Steam Barge Cormoraut Burned And Sank
By James Donahue
The Cormoraut was an aging lumber hooker after
34 long years on the Great Lakes when it caught fire and burned to its destruction off the Wisconsin coast on Oct. 30, 1907.
The vessel was steaming on Lake Superior with
a load of saw logs for the Edward Heinze Lumber Company when a fire broke out and quickly got out of control. The crew of
five men and three women escaped in the ship’s life boat and then watched as the old wooden hulled boat burned to the
waterline and sank off Basswood Island, part of the Apostle Island chain.
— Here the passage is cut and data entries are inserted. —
Relaxed structures from a DFT study of CHCHC adsorbed on Ru(0001) precovered with 11.8 O per nm²

They can include metastable forms and reference structures, such as a clean host or a free molecule. Learned potentials proposed many of the starting structures, and made any amorphous part.

A slab (C3H2O12Ru64), relaxed in rev-vdW-DF2 with the first 32 atoms held:
81
Lattice="10.8425 0 0 -5.4212 9.3898 0 0 0 22.5" pbc="T T F"
Ru 0 1.565 6
Ru 2.711 1.565 6
Ru 5.421 1.565 6
Ru 8.132 1.565 6
Ru -1.355 3.912 6
Ru 1.355 3.912 6
Ru 4.066 3.912 6
Ru 6.777 3.912 6
Ru -2.711 6.26 6
Ru 0 6.26 6
Ru 2.711 6.26 6
Ru 5.421 6.26 6
Ru -4.066 8.607 6
Ru -1.355 8.607 6
Ru 1.355 8.607 6
Ru 4.066 8.607 6
Ru 1.355 0.783 8.138
Ru 4.066 0.783 8.138
Ru 6.777 0.783 8.138
Ru 9.487 0.783 8.138
Ru 0 3.13 8.138
Ru 2.711 3.13 8.138
Ru 5.421 3.13 8.138
Ru 8.132 3.13 8.138
Ru -1.355 5.477 8.138
Ru 1.355 5.477 8.138
Ru 4.066 5.477 8.138
Ru 6.777 5.477 8.138
Ru -2.711 7.825 8.138
Ru 0 7.825 8.138
Ru 2.711 7.825 8.138
Ru 5.421 7.825 8.138
Ru 2.716 1.564 10.246
Ru 5.408 1.555 10.241
Ru -1.353 3.91 10.226
Ru 1.353 3.924 10.247
Ru 6.763 3.914 10.241
Ru 0.011 1.575 10.286
Ru 8.089 1.554 10.299
Ru 4.061 3.913 10.308
Ru 2.704 6.247 10.251
Ru -2.722 6.267 10.274
Ru -0.003 6.259 10.278
Ru 5.421 6.262 10.261
Ru -4.079 8.598 10.258
Ru -1.358 8.613 10.279
Ru 1.338 8.619 10.271
Ru 4.064 8.587 10.27
Ru 1.336 0.8 12.399
Ru 9.515 0.871 12.387
Ru -0.017 3.104 12.398
Ru 2.719 3.139 12.403
Ru 5.415 3.122 12.408
Ru 8.162 3.139 12.367
Ru 4.069 5.438 12.425
Ru 4.084 0.815 12.489
Ru -1.357 5.466 12.491
Ru 1.373 5.451 12.468
Ru 6.75 5.463 12.465
Ru -2.727 7.842 12.499
Ru -0.014 7.821 12.485
Ru 2.684 7.808 12.471
Ru 5.419 7.852 12.524
Ru 6.86 0.805 12.639
O 6.762 3.863 13.646
C 4.019 8.687 13.638
O 2.672 1.623 13.657
O 5.394 1.65 13.732
O -1.345 3.831 13.683
O 1.365 3.838 13.659
O -2.738 6.247 13.685
O 0.014 6.237 13.683
O 2.754 6.177 13.691
O 5.386 6.198 13.693
O 1.328 8.546 13.732
O -1.36 8.634 13.693
O -4.085 8.695 13.72
C 8.203 1.268 14.153
C 9.232 0.372 14.544
H 7.993 2.122 14.806
H 9.919 0.601 15.366

A slab (C3H2O12Ru64), relaxed in rev-vdW-DF2 with the first 32 atoms held:
81
Lattice="10.8425 0 0 -5.4212 9.3898 0 0 0 22.5" pbc="T T F"
Ru 0 1.565 6
Ru 2.711 1.565 6
Ru 5.421 1.565 6
Ru 8.132 1.565 6
Ru -1.355 3.912 6
Ru 1.355 3.912 6
Ru 4.066 3.912 6
Ru 6.777 3.912 6
Ru -2.711 6.26 6
Ru 0 6.26 6
Ru 2.711 6.26 6
Ru 5.421 6.26 6
Ru -4.066 8.607 6
Ru -1.355 8.607 6
Ru 1.355 8.607 6
Ru 4.066 8.607 6
Ru 1.355 0.783 8.138
Ru 4.066 0.783 8.138
Ru 6.777 0.783 8.138
Ru 9.487 0.783 8.138
Ru 0 3.13 8.138
Ru 2.711 3.13 8.138
Ru 5.421 3.13 8.138
Ru 8.132 3.13 8.138
Ru -1.355 5.477 8.138
Ru 1.355 5.477 8.138
Ru 4.066 5.477 8.138
Ru 6.777 5.477 8.138
Ru -2.711 7.825 8.138
Ru 0 7.825 8.138
Ru 2.711 7.825 8.138
Ru 5.421 7.825 8.138
Ru -1.36 3.902 10.213
Ru 6.766 3.9 10.243
Ru -4.093 8.601 10.243
Ru 0.013 1.575 10.282
Ru 2.714 1.568 10.263
Ru 5.41 1.561 10.257
Ru 8.091 1.564 10.298
Ru 1.355 3.917 10.263
Ru 4.06 3.916 10.283
Ru 2.714 6.244 10.259
Ru -2.72 6.27 10.301
Ru 0.002 6.266 10.256
Ru 5.405 6.268 10.263
Ru -1.346 8.613 10.262
Ru 1.331 8.622 10.276
Ru 4.068 8.589 10.264
Ru 1.351 0.796 12.409
Ru 9.517 0.871 12.381
Ru -0.005 3.113 12.405
Ru 8.159 3.167 12.367
Ru -1.375 5.488 12.405
Ru 6.809 5.494 12.399
Ru -2.717 7.802 12.423
Ru 4.095 0.782 12.519
Ru 2.683 3.115 12.475
Ru 5.458 3.11 12.489
Ru 1.352 5.469 12.5
Ru 4.076 5.482 12.497
Ru -0.045 7.797 12.469
Ru 2.692 7.814 12.464
Ru 5.438 7.845 12.505
Ru 6.866 0.807 12.628
O -1.358 3.9 13.644
C 4.04 8.69 13.629
O 2.651 1.558 13.684
O 1.307 3.845 13.692
O 4.072 3.894 13.67
O 6.858 3.945 13.663
O -0.077 6.236 13.684
O 2.721 6.256 13.718
O 5.514 6.253 13.688
O 1.319 8.541 13.703
O -4.036 8.634 13.683
O -1.4 8.552 13.693
O 5.441 1.582 13.762
C 8.218 1.269 14.143
C 9.247 0.373 14.537
H 8.005 2.122 14.798
H 9.932 0.605 15.36

A slab (C3H2O12Ru64), relaxed in rev-vdW-DF2 with the first 32 atoms held:
81
Lattice="10.8425 0 0 -5.4212 9.3898 0 0 0 22.5" pbc="T T F"
Ru 0 1.565 6
Ru 2.711 1.565 6
Ru 5.421 1.565 6
Ru 8.132 1.565 6
Ru -1.355 3.912 6
Ru 1.355 3.912 6
Ru 4.066 3.912 6
Ru 6.777 3.912 6
Ru -2.711 6.26 6
Ru 0 6.26 6
Ru 2.711 6.26 6
Ru 5.421 6.26 6
Ru -4.066 8.607 6
Ru -1.355 8.607 6
Ru 1.355 8.607 6
Ru 4.066 8.607 6
Ru 1.355 0.783 8.138
Ru 4.066 0.783 8.138
Ru 6.777 0.783 8.138
Ru 9.487 0.783 8.138
Ru 0 3.13 8.138
Ru 2.711 3.13 8.138
Ru 5.421 3.13 8.138
Ru 8.132 3.13 8.138
Ru -1.355 5.477 8.138
Ru 1.355 5.477 8.138
Ru 4.066 5.477 8.138
Ru 6.777 5.477 8.138
Ru -2.711 7.825 8.138
Ru 0 7.825 8.138
Ru 2.711 7.825 8.138
Ru 5.421 7.825 8.138
Ru -1.355 3.907 10.235
Ru 6.753 3.903 10.241
Ru 2.708 6.248 10.246
Ru -4.07 8.604 10.238
Ru 0.014 1.574 10.284
Ru 2.714 1.57 10.255
Ru 5.413 1.561 10.259
Ru 8.089 1.56 10.293
Ru 1.352 3.914 10.262
Ru 4.064 3.909 10.264
Ru -2.717 6.27 10.259
Ru -0.01 6.26 10.274
Ru 5.404 6.266 10.306
Ru -1.36 8.611 10.282
Ru 1.339 8.619 10.278
Ru 4.055 8.589 10.251
Ru 1.349 0.812 12.404
Ru 9.522 0.859 12.381
Ru -0.01 3.094 12.405
Ru 8.162 3.145 12.373
Ru 4.09 5.503 12.418
Ru 6.746 5.499 12.42
Ru 2.708 7.797 12.448
Ru 5.416 7.827 12.441
Ru 4.087 0.791 12.51
Ru 2.693 3.117 12.472
Ru 5.451 3.137 12.467
Ru -1.362 5.472 12.503
Ru 1.346 5.468 12.493
Ru -2.752 7.821 12.48
Ru -0.02 7.808 12.485
Ru 6.872 0.8 12.625
C 4.066 8.625 13.633
O 2.655 1.562 13.695
O 5.438 1.604 13.736
O -1.345 3.824 13.674
O 1.312 3.844 13.679
O 6.809 3.938 13.651
O 4.098 3.962 13.655
O 2.776 6.237 13.693
O -2.799 6.255 13.693
O -0.008 6.25 13.712
O 1.348 8.54 13.705
O -4.125 8.647 13.683
O -1.377 8.602 13.689
C 8.237 1.221 14.146
C 9.257 0.312 14.532
H 8.045 2.076 14.804
H 9.941 0.542 15.357

A slab (C3H2O12Ru64), relaxed in rev-vdW-DF2 with the first 32 atoms held:
81
Lattice="10.8425 0 0 -5.4212 9.3898 0 0 0 22.5" pbc="T T F"
Ru 0 1.565 6
Ru 2.711 1.565 6
Ru 5.421 1.565 6
Ru 8.132 1.565 6
Ru -1.355 3.912 6
Ru 1.355 3.912 6
Ru 4.066 3.912 6
Ru 6.777 3.912 6
Ru -2.711 6.26 6
Ru 0 6.26 6
Ru 2.711 6.26 6
Ru 5.421 6.26 6
Ru -4.066 8.607 6
Ru -1.355 8.607 6
Ru 1.355 8.607 6
Ru 4.066 8.607 6
Ru 1.355 0.783 8.138
Ru 4.066 0.783 8.138
Ru 6.777 0.783 8.138
Ru 9.487 0.783 8.138
Ru 0 3.13 8.138
Ru 2.711 3.13 8.138
Ru 5.421 3.13 8.138
Ru 8.132 3.13 8.138
Ru -1.355 5.477 8.138
Ru 1.355 5.477 8.138
Ru 4.066 5.477 8.138
Ru 6.777 5.477 8.138
Ru -2.711 7.825 8.138
Ru 0 7.825 8.138
Ru 2.711 7.825 8.138
Ru 5.421 7.825 8.138
Ru -1.366 3.908 10.244
Ru -2.73 6.27 10.25
Ru -4.083 8.598 10.25
Ru 0.003 1.57 10.255
Ru 2.719 1.573 10.26
Ru 5.413 1.561 10.262
Ru 8.111 1.556 10.27
Ru 1.354 3.919 10.257
Ru 4.059 3.916 10.276
Ru 6.765 3.906 10.261
Ru 2.712 6.244 10.264
Ru 0.01 6.268 10.251
Ru 5.412 6.257 10.276
Ru -1.355 8.613 10.284
Ru 1.34 8.615 10.271
Ru 4.062 8.59 10.271
Ru -0.051 3.13 12.334
Ru 8.195 3.145 12.348
Ru 1.333 0.787 12.39
Ru 9.524 0.909 12.382
Ru -1.36 5.451 12.385
Ru 4.087 0.788 12.504
Ru 2.673 3.123 12.482
Ru 5.44 3.113 12.495
Ru 1.319 5.441 12.471
Ru 4.065 5.472 12.491
Ru 6.799 5.459 12.464
Ru -2.727 7.837 12.493
Ru -0.01 7.816 12.486
Ru 2.684 7.812 12.477
Ru 5.412 7.854 12.524
Ru 6.866 0.798 12.618
C 4.02 8.707 13.633
O 2.633 1.56 13.665
O 5.432 1.584 13.743
O 1.201 3.816 13.679
O 4.056 3.902 13.691
O 6.898 3.866 13.665
O -2.674 6.201 13.663
O -0.052 6.188 13.666
O 2.691 6.228 13.695
O 5.445 6.245 13.696
O -1.362 8.608 13.695
O 1.337 8.552 13.733
O -4.094 8.688 13.715
C 8.234 1.315 14.111
C 9.249 0.402 14.527
H 8.02 2.166 14.77
H 9.934 0.628 15.351

A slab (O12Ru64), relaxed in rev-vdW-DF2 with the first 32 atoms held:
76
Lattice="10.8425 0 0 -5.4212 9.3898 0 0 0 22.5" pbc="T T F"
Ru 0 1.565 6
Ru 2.711 1.565 6
Ru 5.421 1.565 6
Ru 8.132 1.565 6
Ru -1.355 3.912 6
Ru 1.355 3.912 6
Ru 4.066 3.912 6
Ru 6.777 3.912 6
Ru -2.711 6.26 6
Ru 0 6.26 6
Ru 2.711 6.26 6
Ru 5.421 6.26 6
Ru -4.066 8.607 6
Ru -1.355 8.607 6
Ru 1.355 8.607 6
Ru 4.066 8.607 6
Ru 1.355 0.783 8.138
Ru 4.066 0.783 8.138
Ru 6.777 0.783 8.138
Ru 9.487 0.783 8.138
Ru 0 3.13 8.138
Ru 2.711 3.13 8.138
Ru 5.421 3.13 8.138
Ru 8.132 3.13 8.138
Ru -1.355 5.477 8.138
Ru 1.355 5.477 8.138
Ru 4.066 5.477 8.138
Ru 6.777 5.477 8.138
Ru -2.711 7.825 8.138
Ru 0 7.825 8.138
Ru 2.711 7.825 8.138
Ru 5.421 7.825 8.138
Ru -1.364 3.909 10.235
Ru 6.773 3.906 10.245
Ru 5.409 6.268 10.245
Ru -4.079 8.609 10.237
Ru -0.003 1.57 10.277
Ru 2.709 1.571 10.264
Ru 5.418 1.572 10.264
Ru 8.123 1.575 10.282
Ru 1.358 3.916 10.267
Ru 4.058 3.916 10.289
Ru -2.716 6.266 10.322
Ru 0.006 6.263 10.269
Ru 2.709 6.258 10.265
Ru -1.352 8.615 10.272
Ru 1.349 8.612 10.256
Ru 4.066 8.607 10.278
Ru 9.483 0.782 12.325
Ru 1.304 0.794 12.417
Ru 6.831 0.805 12.421
Ru -0.015 3.083 12.415
Ru 8.144 3.108 12.4
Ru -1.375 5.489 12.424
Ru 6.804 5.496 12.407
Ru -2.712 7.803 12.427
Ru 2.756 7.864 12.418
Ru 5.403 7.853 12.404
Ru 4.07 0.782 12.51
Ru 2.677 3.112 12.48
Ru 5.452 3.118 12.475
Ru 1.356 5.481 12.51
Ru 4.069 5.513 12.479
Ru -0.022 7.812 12.486
O -1.369 3.852 13.642
O -4.125 8.626 13.644
O 2.631 1.547 13.684
O 5.514 1.557 13.695
O 1.3 3.852 13.687
O 4.07 3.914 13.662
O 6.852 3.931 13.658
O -0.061 6.246 13.7
O 2.748 6.348 13.697
O 5.474 6.319 13.657
O -1.397 8.563 13.7
O 1.456 8.665 13.657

The wreck was mentioned in a single paragraph
in the Stevens Point Daily Journal that week. Consequently, the historical record of the loss of this vessel merely
states that it “burned without explanation.”
The wreck went down in shallow water so salvagers
were able to raise it, remove the engine and other machinery, and then sink the hull again in deep water off Red Cliff, Wisconsin.
The 218-foot-long steam barge was launched at
Cleveland in 1873. In December that year it suffered extensive damage after stranding on Fox Point, Wisconsin. It was pulled
back into deep water after 5,000 barrels of flour were jettisoned into the lake, a common practice for lightening grounded
boats in those days.
The Cormoraut went through extensive rebuilding
that winter before going back on the lakes in 1873.
The record shows that the vessel stranded a second
time on Chickenolee Reef, Pelee Island, on Lake Erie, on Sept. 7, 1889. The crew steered into the reef while blinded by smoke
from a burning grass fire in a nearby marsh.